Chinese researchers say they can predict if a particular vessel with a specific cargo on a given area of ocean is likely to be targeted by pirates.
Researchers in Hong Kong analyzing the incidence of maritime piracy during the last decade said they can even predict what degree of violence might be involved in an act of piracy.
Writing in the International Journal of Shipping and Transport Logistics, researchers said data from the ICC International Maritime Bureau allowed them to assess the type of criminal action that takes place, whether hijacking for ransom or direct theft, and to report on the approach taken by the pirates in terms of arms and violence.
Bulk carriers, general cargo ships, container ships, chemical tankers and tankers were the most-frequently targeted vessels, accounting for more than three-quarters of all ships attacked during the 2002-2009 period, they said.
"In general, merchant ships are not designed or equipped to fend off pirates' attacks and thus they are susceptible to pirate activities, including boarding, hostage-taking and stealing cargo," the researchers wrote.
While valuable cargoes, including gas, oil, rice and fishing products, are commonly targeted, whole vessels might also be hijacked and held for ransom.

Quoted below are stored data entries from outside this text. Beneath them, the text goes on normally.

# Values estimated by a neural network for possibly hypothetical materials (not simulated directly)

ML-r2SCAN shifted to the HSE06 gap run on RbSbO₅H₄ (space group P1̄, #2) finished: refractive index at long wavelengths = 1.61
ML-r2SCAN+rVV10 shifted to the HSE06 gap run on AuNa₅FrBr₄Cl₄ (space group Immm, #71) finished: refractive index at long wavelengths = 1.86
ML-r2SCAN shifted to the HSE06 gap run on Ag₂Se (space group Pn3̄m, #224) finished: refractive index at long wavelengths = 2.59
ML-r2SCAN+rVV10 shifted to the HSE06 gap run on BaGe₂P₂Se₆ (space group P1̄, #2) finished: refractive index at long wavelengths = 2.81
ML-r2SCAN+U+rVV10 shifted to the HSE06 gap run on Fr2KInFeCl9 (space group Pnma) finished: refractive index at long wavelengths = 1.76
ML-r2SCAN shifted to the HSE06 gap run on Fe₂B₂PdPbO₈ (space group Cm, #8) finished: refractive index at long wavelengths = 2.24
ML-r2SCAN+U+rVV10 shifted to the HSE06 gap run on CdAgBr₃ (space group C2/m, #12) finished: refractive index at long wavelengths = 2.00
ML-r2SCAN+rVV10 shifted to the HSE06 gap run on PuLi₂Se₃ (space group C2/m, #12) finished: refractive index at long wavelengths = 2.94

Approximate values from a learned model for materials that may not exist (not calculations):

At the ML-r2SCAN level, monoclinic CaAgIn₃ [C2/m, no. 12] shows a Debye velocity of 1.91 km/s.
At the ML-r2SCAN level, Cd5Ti [P4/mmm] shows a Debye velocity of 1.89 km/s.
According to ML-r2SCAN, orthorhombic AlGeAsO₆ [Pmn2₁, no. 31] has a Debye velocity of 5.90 km/s.
At the ML-r2SCAN level, triclinic Ag₅Au₃Se₄ [P1, no. 1] shows a Debye velocity of 1.165 km/s.
At the ML-r2SCAN level, tetragonal Sr₁₁CuP₁₄Rh₁₄ [P4̄m2, no. 115] shows a Debye velocity of 3.16 km/s.
According to ML-r2SCAN+rVV10, C4H6MgN8 [P21/c] has a Debye velocity of 3.06 km/s.
According to ML-r2SCAN+rVV10, monoclinic AgCd₂GaTe₂S₂ [Cm, no. 8] has a Debye velocity of 1.85 km/s.
According to ML-r2SCAN, tetragonal TiCo₇Mo₄Rh₁₀ [P4/mmm, no. 123] has a Debye velocity of 3.72 km/s.
At the ML-r2SCAN level, tetragonal Al₃CaZn₄ [I4/mmm, no. 139] shows a Debye velocity of 3.15 km/s.
According to ML-r2SCAN, orthorhombic CaLa₂AlNi₁₃ [Pmmm, no. 47] has a Debye velocity of 3.15 km/s.
According to ML-r2SCAN+rVV10, monoclinic Tl₉Ga₃Cu₆Bi₂Te₁₅ [P2₁/c, no. 14] has a Debye velocity of 1.61 km/s.
At the ML-r2SCAN+U level, monoclinic CuRhTeO₆ [C2/c, no. 15] shows a Debye velocity of 3.10 km/s.
At the ML-r2SCAN level, tetragonal Ti₁₀Mn₂ZnCo₇ [I4/mcm, no. 140] shows a Debye velocity of 3.91 km/s.
According to ML-r2SCAN, triclinic TaNi₂MoPt₂W₂ [P1, no. 1] has a Debye velocity of 2.97 km/s.
At the ML-r2SCAN+U level, orthorhombic Ce₂SnO₄U [Pbcm, no. 57] shows a Debye velocity of 2.62 km/s.
At the ML-r2SCAN level, tetragonal Mg₆VCu₂Si₃Rh [I4̄m2, no. 119] shows a Debye velocity of 4.08 km/s.
According to ML-r2SCAN+rVV10, GaVSe2S2 [P-1] has a Debye velocity of 1.86 km/s.
According to ML-r2SCAN, orthorhombic Ta₅Al₃ [Aea2, no. 41] has a Debye velocity of 3.08 km/s.
At the ML-r2SCAN level, orthorhombic Y₃Zn₄ [Immm, no. 71] shows a Debye velocity of 2.72 km/s.
According to ML-r2SCAN, Ce2Pd4GaSi3 [P4/mmm] has a Debye velocity of 2.69 km/s.
At the ML-r2SCAN level, tetragonal La₂Pt₈Sb [I4mm, no. 107] shows a Debye velocity of 2.06 km/s.
According to ML-r2SCAN+rVV10, cubic S₄P₃ [I4̄3d, no. 220] has a Debye velocity of 1.92 km/s.
At the ML-r2SCAN+U level, tetragonal AlYTiO₄ [I4mm, no. 107] shows a Debye velocity of 5.11 km/s.
According to ML-r2SCAN, Sc3MnO [Cmcm] has a Debye velocity of 4.18 km/s.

Compound & Symmetry & System & Theory & Surface energy [J/m²] \\
\hline
Mn2Pt5Ge & Pbam & (100) surface & ML-r2SCAN & 1.71 \\
YPtGe & Pnma & (101) surface & ML-r2SCAN & 1.19 \\
Mg3Ge & P63/mmc & (10-11) surface & ML-r2SCAN & 0.64 \\
K2MgThTe4 & P2/m & (111) surface & ML-r2SCAN+rVV10 & 0.36 \\
NiW$_{3}$ (211) surface & Pm$\bar{3}$n & - & ML-r2SCAN & 3.17 \\
Hf$_{2}$Zr (213) surface & I4/mcm & - & ML-r2SCAN & 1.90 \\
Co$_{3}$FeGe$_{4}$Si$_{3}$Th$_{2}$ (0001) surface & P6$_{3}$/mmc & - & ML-r2SCAN & 1.59 \\
Ni3N & I-43d & (110) surface & ML-r2SCAN & 1.72 \\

At the ML-r2SCAN+rVV10 level, the Pd(001)/Ta-terminated Ta2B(001) interface (remark: this method failed a lab check) shows a work of separation W_sep of 5.69 J m-2.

Be2Ge3In8 (P4_332, no. 212) | ML-DD-r2SCANH with spin-orbit coupling | predicted band gap: 0.30 eV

Estimates, from a fitted model

Columns: ML-estimated bulk modulus [GPa]; ML-estimated atomic volume Ω [Å³ per atom]; ML-estimated Young's modulus [GPa]; ML-estimated Debye temperature [K]
AlLi3O, 52, 12.35, 86, 612
Ga0.5Fe0.5F3, 29.5, 12.21, 87, 426
Zr2ReN, 201, 15.63, 237, 352
Ba3YZn9P9, 64, 21.1, 95, 330
Cr2Se4Si (#70), 41.5, 21.6, 64, 243
Na5O4Tl, 53, 14.78, 66, 340
As2Mg3O8, 82, 12.19, 120, 516
Co23Sn6, 164, 12.61, 167, 349
Al2CCr3, 163, 11.67, 213, 456
FO2Sb, 64, 12.45, 132, 399
NbV2, 185, 15.34, 108, 319
O3Pd, 79, 11.27, 113, 368
Ho2CoSb8, 69, 25.2, 96, 236
TaZn0.0376C0.9024 (#225), 326, 11.27, 473, 557
Se3Ti2 (#164), 67, 20.0, 99, 292
CuFe2S2.4Se0.6, 57, 18.98, 63, 278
# Neural-network predictions for possibly hypothetical materials

[ML-r2SCAN meta-GGA] Pd3V (I4/mcm, No. 140), neutral vanadium monovacancy, in the vanadium-rich limit: E_f = 2.14 eV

Kidnapping by pirates is also on the rise, they said.
In terms of violence, attacks categorized as low-level or no violence usually involve largely untrained pirates with simple weapons attacking berthed or anchored vessels and stealing goods or supplies.
Medium-level violence usually involves threats, assault and sometimes hostage-taking. In major violent piracy, people are attacked and/or kidnapped, the researchers said.